Amazon’s Simple Storage Service, or S3, was a revelation when it was introduced years ago, and it remains an important tool for many. Compared to most other cloud-based storage options and like other aws services, S3 is, as the name suggests, quite a bit simpler to set up and to use. Instead of needing to worry about creating sensible, efficiency enhancing directory structures and the like, S3 users simply dump their data into buckets. Given the right key and the appropriate access rights, data hosted on S3 can be retrieved or modified in much the same way as with the document-oriented, SQL-spurning databases that have become so popular in recent years.
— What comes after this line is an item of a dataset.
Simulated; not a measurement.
{"formula": "Na2CuSbS3", "space_group": "P2_1/c", "property": "Mössbauer parameters", "of": {"nucleus": "121Sb"}, "method": {"name": "r²SCAN", "program": "dft", "known_error": "In our tests its isomer shifts missed 16 measured ones by 0.5 mm/s on average, and its quadrupole couplings missed 83 measured ones of various elements, three of them Sb's, by 10% in the median."}, "notes": ["The parameters are for atoms at rest. Velocities are for the γ ray of 37.13 keV. The coupling is eQVzz, for the ground level's tabulated quadrupole moment Q of −543 mb (Stone, IAEA, INDC(NDS)-0833, 2021).", "The isomer shift is against InSb, from the density at the nucleus by a straight line that is fitted to the measured shifts of 16 sites. In our tests that line put InSb itself at +0.47 mm/s, and not at zero. How well it ranks similar crystals hasn't been tested.", "Spin–orbit coupling is left out, which can move the gradients at and beside Sb. In our tests it moved some heavy elements' by next to nothing, and Bi's in Bi₂Se₃ by over half.", "The remaining notes are on the crystal's structure and ground state.", "r²SCAN puts Cu's and Ag's filled d levels too high, so such a compound's gap is typically 0.6 to 1.1 eV too narrow, and can close."], "values": {"sites": {"Sb": {"isomer_shift_mm_per_s": -2.39, "quadrupole_coupling_mm_per_s": 11.09, "Vzz_1e21_V_per_m2": -25.3, "asymmetry": 0.17, "Vzz_axis": "at 50° to its shortest bond (to S)"}}}, "structure": {"cell": {"a": 5.852, "b": 16.945, "c": 7.035, "beta": 117.46}, "sites": [["Na", "4e", 0.0718, 0.1145, 0.1179], ["Na", "4e", 0.3446, 0.0392, 0.6926], ["Cu", "4e", 0.3934, 0.2154, 0.9064], ["Sb", "4e", 0.2442, 0.6731, 0.0184], ["S", "4e", 0.1591, 0.5557, 0.8048], ["S", "4e", 0.2078, 0.1979, 0.5476], ["S", "4e", 0.4169, 0.6125, 0.3719]], "relaxed_in": "r²SCAN", "starting_structure": "a calculated one from the Materials Project"}, "ground_state": {"method": "r²SCAN", "program": "dft", "energy_above_hull_meV_per_atom": 0, "magnetic_order": "none"}, "notes_on_the_results": {"notes": ["By Löwdin's projections, Sb's valence shell holds 1.71 s and 2.65 p electrons, of which the p orbital along the axis of Vzz holds 1.08 electrons, and the two across it 0.78 each on average. These counts move charge from anions to cations, so they compare only between sites with like neighbours, and to about 0.03 electron. In our tests such counts followed large changes of a gradient, but not always those of about 10%. In a few test crystals an s electron was worth about −19 mm/s of shift, and a p electron +1."]}, "run_times": {"this_property": ["r²SCAN single point with electric field gradients (28 atoms, 84 k-points): 24 s on 16 vCPUs (AMD EPYC).", "r²SCAN single point (28 atoms, 84 k-points): 37 s on 16 vCPUs (AMD EPYC).", "Together these used 16 vCPU-minutes."]}}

That accounts for a great deal of the continuing popularity of S3, but there are real drawbacks. Compared to hosting data in a traditional, SQL-equipped database, for example, searching through a store kept on S3 has traditionally been quite a bit more difficult. While an Oracle database will come ready to plow through terabytes of data in order to find the piece that a user or developer might want, S3 on its own does not offer any such functionality.
For some users, that is acceptable, but many more would like to be able to index, search, and analyze the stores of data they upload to S3. Even basic text mining is not by default enabled by S3, but that is not to say that it is anything like impossible.
In fact, there are a number of excellent tools today for delving into data kept on S3 and analyzing it in any number of different ways. Just as no-SQL databases like MongoDB rose to prominence with a promise of making it easier to analyze documents of all kinds, in fact, so is S3 now starting to become recognized for delivering the same thing.
The difference is that, in the case of S3, most will want to make use of some third-party tools in order to accomplish this task. Thanks to the great popularity of the service, a number of the top enterprise search and text analysis tools now interface eagerly and effectively with S3, making it easy for their users to do whatever they might want.